Who Created the Settlement Houses?

Children at Hull House, black and white photo taken in 1908.

Chicago Daily News / Chicago History Museum / Getty Images

The settlement house, an approach to social reform with roots in the late 19th century and the Progressive Movement, was a method for serving the poor in urban areas by living among them and serving them directly. As the residents of settlement houses learned effective methods of helping, they then worked to transfer long-term responsibility for the programs to government agencies. Settlement house workers, in their work to find more effective solutions to poverty and injustice, also pioneered the profession of social work. Philanthropists funded the settlement houses. Often, organizers like Jane Addams made their funding appeals to the wives of the wealthy businessmen. Through their connections, the women and men who ran the settlement houses were also able to influence political and economic reforms.

Women may have been drawn to the "public housekeeping" idea, extending the idea of a women's sphere of responsibility for keeping house into public activism.

The term "neighborhood center" (or in British English, neighbourhood centre) is often used today for similar institutions, as the early tradition of "residents" settling in the neighborhood has given way to professionalized social work.

Some settlement houses served whatever ethnic groups were in the area. Others, such as those directed towards African Americans or Jews, served groups that weren't always welcome in other community institutions.

Through the work of such women as Edith Abbott and Sophonisba Breckinridge, the thoughtful extension of what the settlement house workers learned led to the founding of the profession of social work. Community organizing and group work both have roots in the settlement house movement's ideas and practices.

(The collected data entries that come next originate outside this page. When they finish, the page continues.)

According to r2SCAN shifted to the HSE06 gap, Na$_3$Cd$_2$OsO$_6$ (sodium cadmium osmium oxide) [#12] has a refractive index at long wavelengths of 2.12, an electronic permittivity of 4.48, a refractive index at 589 nm of 2.28, a birefringence at long wavelengths of 0.277, a birefringence at 589 nm of 0.452 and an onset of direct absorption at 1 per μm of 2.59 eV.
At the r2SCAN+rVV10 shifted to the HSE06 gap level, C$_{12}$H$_9$ClN$_2$O [#2] shows a refractive index at long wavelengths of 1.85, an electronic permittivity of 3.43, a refractive index at 589 nm of 1.92, a birefringence at long wavelengths of 0.591, a birefringence at 589 nm of 0.699 and a Abbe number of 15.
According to r2SCAN shifted to the HSE06 gap, La$_2$ZnO$_4$ (lanthanum zinc oxide) [#62] has a refractive index at long wavelengths of 1.91, an electronic permittivity of 3.67, a refractive index at 589 nm of 1.95, a birefringence at long wavelengths of 0.021, a birefringence at 589 nm of 0.021 and a Abbe number of 34.
At the r2SCAN shifted to the HSE06 gap level, Nd(SeO3)Cl [Pnma] shows a refractive index at long wavelengths of 1.91, an electronic permittivity of 3.66, a refractive index at 589 nm of 1.95, a birefringence at long wavelengths of 0.030, a birefringence at 589 nm of 0.033 and a Abbe number of 38.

Calculated properties

1. polar orthorhombic HfO₂ (#29), Si_Hf–v_O complex, in its lowest form at each charge: DD-r²SCAN (remark: not checked against measurements) minimum principal component of the elastic dipole tensor for q = 0 (positive = expansive) -6.0 eV, second-largest principal component of the elastic dipole tensor for charge state 0 (positive if the defect expands the lattice) 3.3 eV, highest principal component of the elastic dipole tensor, P_max (charge state 0, positive for expansion of the host) 4.9 eV
2. 4H-SiC (P63mc), Hg on Si's site, in its lowest form at each charge: HSE06 (remark: not checked against measurements) lowest principal value of the defect elastic dipole, q = -1, Fermi energy at the valence-band maximum (expansion positive) 10.2 eV, middle eigenvalue of the elastic dipole tensor, charge state -1, E_F at the valence band maximum (positive for lattice expansion) 17.2 eV, maximum eigenvalue of the elastic dipole tensor P_ij for q = -1 and E_F = E_VBM (positive = expansive) 22.1 eV
3. diamond (C), Cᵢ defect, in its lowest form at each charge: HSE06 lowest principal value of the defect elastic dipole, q = -1, Fermi energy at the valence-band maximum (expansion positive) 7.2 eV, middle eigenvalue of the elastic dipole tensor, charge state -1, E_F at the valence band maximum (positive for lattice expansion) 22.2 eV, maximum eigenvalue of the elastic dipole tensor P_ij for q = -1 and E_F = E_VBM (positive = expansive) 64.8 eV
4. InGaZnO4 (P2/m), N on O's site next to Sn on Ga's site, with its cations ordered, in its lowest form at each charge: r²SCAN (remark: not checked against measurements) minimum principal component of the elastic dipole tensor for q = 0 (positive = expansive) 8.3 eV, second-largest principal component of the elastic dipole tensor for charge state 0 (positive if the defect expands the lattice) 9.5 eV, highest principal component of the elastic dipole tensor, P_max (charge state 0, positive for expansion of the host) 11.6 eV
5. beta-Si₃N₄ (#176), Caᵢ defect, in the lowest form on its migration path: r²SCAN (remark: not checked against measurements) lowest principal value of the defect elastic dipole, q = +2, Fermi energy at the valence-band maximum (expansion positive) -2.5 eV, middle eigenvalue of the elastic dipole tensor, charge state +2, E_F at the valence band maximum (positive for lattice expansion) 11.9 eV, maximum eigenvalue of the elastic dipole tensor P_ij for q = +2 and E_F = E_VBM (positive = expansive) 11.9 eV
6. GaP, v_Ga–Hᵢ complex, in its lowest form at each charge: r²SCAN (remark: not checked against measurements) lowest principal value of the defect elastic dipole, q = -2, Fermi energy at the valence-band maximum (expansion positive) -5.6 eV, middle eigenvalue of the elastic dipole tensor, charge state -2, E_F at the valence band maximum (positive for lattice expansion) -2.9 eV, maximum eigenvalue of the elastic dipole tensor P_ij for q = -2 and E_F = E_VBM (positive = expansive) -2.9 eV
7. ZnO, Mn_Zn defect, in its lowest form at each charge: r²SCAN (remark: not checked against measurements) lowest principal value of the defect elastic dipole, q = +1, Fermi energy at the valence-band maximum (expansion positive) -0.7 eV, middle eigenvalue of the elastic dipole tensor, charge state +1, E_F at the valence band maximum (positive for lattice expansion) 2.6 eV, maximum eigenvalue of the elastic dipole tensor P_ij for q = +1 and E_F = E_VBM (positive = expansive) 4.7 eV
8. Si, Al_Si–Hᵢ complex, in its lowest form at each charge: HSE06 minimum principal component of the elastic dipole tensor for q = 0 (positive = expansive) 6.4 eV, second-largest principal component of the elastic dipole tensor for charge state 0 (positive if the defect expands the lattice) 7.5 eV, highest principal component of the elastic dipole tensor, P_max (charge state 0, positive for expansion of the host) 8.5 eV
9. AlN, Fe_Al–v_Al complex, in the lowest form on its migration path: PBEsol (remark: a rival form or path lies close; the supercell may bias an open shell's anisotropy; not checked against measurements) lowest principal value of the defect elastic dipole, q = -3, Fermi energy at the valence-band maximum (expansion positive) -12.0 eV, middle eigenvalue of the elastic dipole tensor, charge state -3, E_F at the valence band maximum (positive for lattice expansion) 23.4 eV, maximum eigenvalue of the elastic dipole tensor P_ij for q = -3 and E_F = E_VBM (positive = expansive) 23.7 eV
10. GaN, Tiᵢ defect, in the lowest form on its migration path: r²SCAN (remark: the supercell may bias an open shell's anisotropy; not checked against measurements) lowest principal value of the defect elastic dipole, q = +2, Fermi energy at the valence-band maximum (expansion positive) 10.9 eV, middle eigenvalue of the elastic dipole tensor, charge state +2, E_F at the valence band maximum (positive for lattice expansion) 22.6 eV, maximum eigenvalue of the elastic dipole tensor P_ij for q = +2 and E_F = E_VBM (positive = expansive) 22.6 eV
11. sapphire (Al₂O₃), v_Al–v_O complex, in its lowest form at each charge: HSE06 (remark: the supercell may bias an open shell's anisotropy; not checked against measurements) minimum principal component of the elastic dipole tensor for q = 0 (positive = expansive) 1.8 eV, second-largest principal component of the elastic dipole tensor for charge state 0 (positive if the defect expands the lattice) 6.4 eV, highest principal component of the elastic dipole tensor, P_max (charge state 0, positive for expansion of the host) 11.2 eV
12. c-BN, C_B–Hᵢ complex, in its lowest form at each charge: HSE06 (remark: not checked against measurements) lowest principal value of the defect elastic dipole, q = -2, Fermi energy at the valence-band maximum (expansion positive) 6.9 eV, middle eigenvalue of the elastic dipole tensor, charge state -2, E_F at the valence band maximum (positive for lattice expansion) 26.3 eV, maximum eigenvalue of the elastic dipole tensor P_ij for q = -2 and E_F = E_VBM (positive = expansive) 47.3 eV
13. α-Ti, Mn_Ti defect: PBEsol (remark: this method missed its lab check) algebraically smallest eigenvalue of P_ij, the elastic dipole tensor (positive if the crystal expands) -3.9 eV, middle principal value of the elastic dipole tensor P_ij (positive = expands the crystal) -3.6 eV, elastic dipole tensor, max. principal value (> 0 for expansion) -3.6 eV
14. bixbyite In2O3 (Ia-3), C on O's site, in its lowest form at each charge: DD-r²SCAN (remark: not checked against measurements) lowest principal value of the defect elastic dipole, q = +2, Fermi energy at the valence-band maximum (expansion positive) 7.4 eV, middle eigenvalue of the elastic dipole tensor, charge state +2, E_F at the valence band maximum (positive for lattice expansion) 17.3 eV, maximum eigenvalue of the elastic dipole tensor P_ij for q = +2 and E_F = E_VBM (positive = expansive) 19.0 eV
15. anatase TiO₂ (#141), Hᵢ defect, in its lowest form at each charge: r²SCAN (remark: not checked against measurements) lowest principal value of the defect elastic dipole, q = +1, Fermi energy at the valence-band maximum (expansion positive) 2.2 eV, middle eigenvalue of the elastic dipole tensor, charge state +1, E_F at the valence band maximum (positive for lattice expansion) 3.5 eV, maximum eigenvalue of the elastic dipole tensor P_ij for q = +1 and E_F = E_VBM (positive = expansive) 4.7 eV
16. m-ZrO₂, Ge_Zr defect, in its lowest form at each charge: HSE06 (remark: the supercell may bias an open shell's anisotropy; not checked against measurements) lowest principal value of the defect elastic dipole, q = +1, Fermi energy at the valence-band maximum (expansion positive) -13.4 eV, middle eigenvalue of the elastic dipole tensor, charge state +1, E_F at the valence band maximum (positive for lattice expansion) -4.0 eV, maximum eigenvalue of the elastic dipole tensor P_ij for q = +1 and E_F = E_VBM (positive = expansive) 1.7 eV
17. hexagonal La₂O₃, Hf_La–v_La complex, in the lowest form on its migration path: r²SCAN (remark: a rival form or path lies close; not checked against measurements) lowest principal value of the defect elastic dipole, q = -2, Fermi energy at the valence-band maximum (expansion positive) -5.7 eV, middle eigenvalue of the elastic dipole tensor, charge state -2, E_F at the valence band maximum (positive for lattice expansion) -1.7 eV, maximum eigenvalue of the elastic dipole tensor P_ij for q = -2 and E_F = E_VBM (positive = expansive) 2.5 eV
18. zinc-blende ZnS (#216), Hᵢ defect, in the lowest form on its migration path: HSE06 (remark: not checked against measurements) lowest principal value of the defect elastic dipole, q = +1, Fermi energy at the valence-band maximum (expansion positive) 5.7 eV, middle eigenvalue of the elastic dipole tensor, charge state +1, E_F at the valence band maximum (positive for lattice expansion) 5.7 eV, maximum eigenvalue of the elastic dipole tensor P_ij for q = +1 and E_F = E_VBM (positive = expansive) 8.7 eV
19. B20 CoSi (P213), S on Co's site: RPBE (remark: not checked against measurements) algebraically smallest eigenvalue of P_ij, the elastic dipole tensor (positive if the crystal expands) 9.8 eV, middle principal value of the elastic dipole tensor P_ij (positive = expands the crystal) 12.7 eV, elastic dipole tensor, max. principal value (> 0 for expansion) 15.5 eV
20. cubic Y₂O₃ (#206), Oᵢ–Oᵢ complex, in its lowest form at each charge: r²SCAN (remark: the supercell may bias an open shell's anisotropy; not checked against measurements) lowest principal value of the defect elastic dipole, q = +1, Fermi energy at the valence-band maximum (expansion positive) 7.0 eV, middle eigenvalue of the elastic dipole tensor, charge state +1, E_F at the valence band maximum (positive for lattice expansion) 17.6 eV, maximum eigenvalue of the elastic dipole tensor P_ij for q = +1 and E_F = E_VBM (positive = expansive) 22.0 eV
21. α-quartz SiO₂, N_O–Hᵢ complex, in its lowest form at each charge: DD-r²SCAN (remark: the supercell may bias an open shell's anisotropy; not checked against measurements) lowest principal value of the defect elastic dipole, q = +1, Fermi energy at the valence-band maximum (expansion positive) -1.1 eV, middle eigenvalue of the elastic dipole tensor, charge state +1, E_F at the valence band maximum (positive for lattice expansion) 0.0 eV, maximum eigenvalue of the elastic dipole tensor P_ij for q = +1 and E_F = E_VBM (positive = expansive) 2.5 eV
22. monoclinic ordered Hf₀.₅Zr₀.₅O₂ (#7), Ta_Hf defect, an ordered alloy, in its lowest form at each charge: r²SCAN (remark: the supercell may bias an open shell's anisotropy; not checked against measurements) lowest principal value of the defect elastic dipole, q = -1, Fermi energy at the valence-band maximum (expansion positive) -1.7 eV, middle eigenvalue of the elastic dipole tensor, charge state -1, E_F at the valence band maximum (positive for lattice expansion) 2.4 eV, maximum eigenvalue of the elastic dipole tensor P_ij for q = -1 and E_F = E_VBM (positive = expansive) 4.1 eV
23. beta-Ga₂O₃, Br_O defect, in its lowest form at each charge: r²SCAN (remark: not checked against measurements) lowest principal value of the defect elastic dipole, q = +1, Fermi energy at the valence-band maximum (expansion positive) 12.7 eV, middle eigenvalue of the elastic dipole tensor, charge state +1, E_F at the valence band maximum (positive for lattice expansion) 14.5 eV, maximum eigenvalue of the elastic dipole tensor P_ij for q = +1 and E_F = E_VBM (positive = expansive) 20.1 eV
24. MgO, Al_Mg–Hᵢ complex, in its lowest form at each charge: HSE06 (remark: not checked against measurements) minimum principal component of the elastic dipole tensor for q = 0 (positive = expansive) 4.0 eV, second-largest principal component of the elastic dipole tensor for charge state 0 (positive if the defect expands the lattice) 5.6 eV, highest principal component of the elastic dipole tensor, P_max (charge state 0, positive for expansion of the host) 11.6 eV
25. Si2N2O (Cmc21), Cu on Si's site, in its lowest form at each charge: r²SCAN (remark: the supercell may bias an open shell's anisotropy; not checked against measurements) lowest principal value of the defect elastic dipole, q = -2, Fermi energy at the valence-band maximum (expansion positive) 8.5 eV, middle eigenvalue of the elastic dipole tensor, charge state -2, E_F at the valence band maximum (positive for lattice expansion) 10.9 eV, maximum eigenvalue of the elastic dipole tensor P_ij for q = -2 and E_F = E_VBM (positive = expansive) 17.4 eV
26. argutite (GeO₂), As_Ge–v_O complex, in its lowest form at each charge: HSE06 (remark: not checked against measurements) lowest principal value of the defect elastic dipole, q = +1, Fermi energy at the valence-band maximum (expansion positive) -1.0 eV, middle eigenvalue of the elastic dipole tensor, charge state +1, E_F at the valence band maximum (positive for lattice expansion) 3.2 eV, maximum eigenvalue of the elastic dipole tensor P_ij for q = +1 and E_F = E_VBM (positive = expansive) 14.4 eV
27. Mo, Re_Mo–v_Mo complex, in the lowest form on its migration path: RPBE (remark: a rival form or path lies close; the same calculation in PBEsol missed its lab check) algebraically smallest eigenvalue of P_ij, the elastic dipole tensor (positive if the crystal expands) -10.6 eV, middle principal value of the elastic dipole tensor P_ij (positive = expands the crystal) -10.6 eV, elastic dipole tensor, max. principal value (> 0 for expansion) -9.7 eV
28. zircon-type ZrSiO₄, Y_Zr defect, in its lowest form at each charge: HSE06 (remark: not checked against measurements) lowest principal value of the defect elastic dipole, q = -1, Fermi energy at the valence-band maximum (expansion positive) 11.8 eV, middle eigenvalue of the elastic dipole tensor, charge state -1, E_F at the valence band maximum (positive for lattice expansion) 11.8 eV, maximum eigenvalue of the elastic dipole tensor P_ij for q = -1 and E_F = E_VBM (positive = expansive) 12.9 eV
29. HfSiO4 (I41/amd), P on Si's site next to a vacancy of O, in its lowest form at each charge: r²SCAN (remark: not checked against measurements) lowest principal value of the defect elastic dipole, q = -3, Fermi energy at the valence-band maximum (expansion positive) 0.1 eV, middle eigenvalue of the elastic dipole tensor, charge state -3, E_F at the valence band maximum (positive for lattice expansion) 14.8 eV, maximum eigenvalue of the elastic dipole tensor P_ij for q = -3 and E_F = E_VBM (positive = expansive) 23.9 eV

The settlement houses tended to be founded with secular goals, but many who were involved were religious progressives, often influenced by the social gospel ideals.

First Settlement Houses

The first settlement house was Toynbee Hall in London, founded in 1883 by Samuel and Henrietta Barnett. This was followed by Oxford House in 1884, and others such as the Mansfield House Settlement.

The first American settlement house was the Neighborhood Guild, founded by Stanton Coit, in 1886. The Neighborhood Guild failed soon after and inspired another guild, the College Settlement (later the University Settlement), named because the founders were graduates of the Seven Sisters colleges.

Famous Settlement Houses

The best-known settlement house is perhaps Hull House in Chicago, founded in 1889 by Jane Addams with her friend Ellen Gates Starr. Lillian Wald and the Henry Street Settlement in New York is also well known. Both of these houses were staffed primarily by women and both resulted in many reforms with long-lasting effects and many programs that exist today.

The Movement Spreads

Other notable early settlement houses were the East Side House in 1891 in New York City, Boston's South End House in 1892, the University of Chicago Settlement and the Chicago Commons (both in Chicago in 1894), Hiram House in Cleveland in 1896, Hudson Guild in New York City in 1897, and Greenwich House in New York in 1902.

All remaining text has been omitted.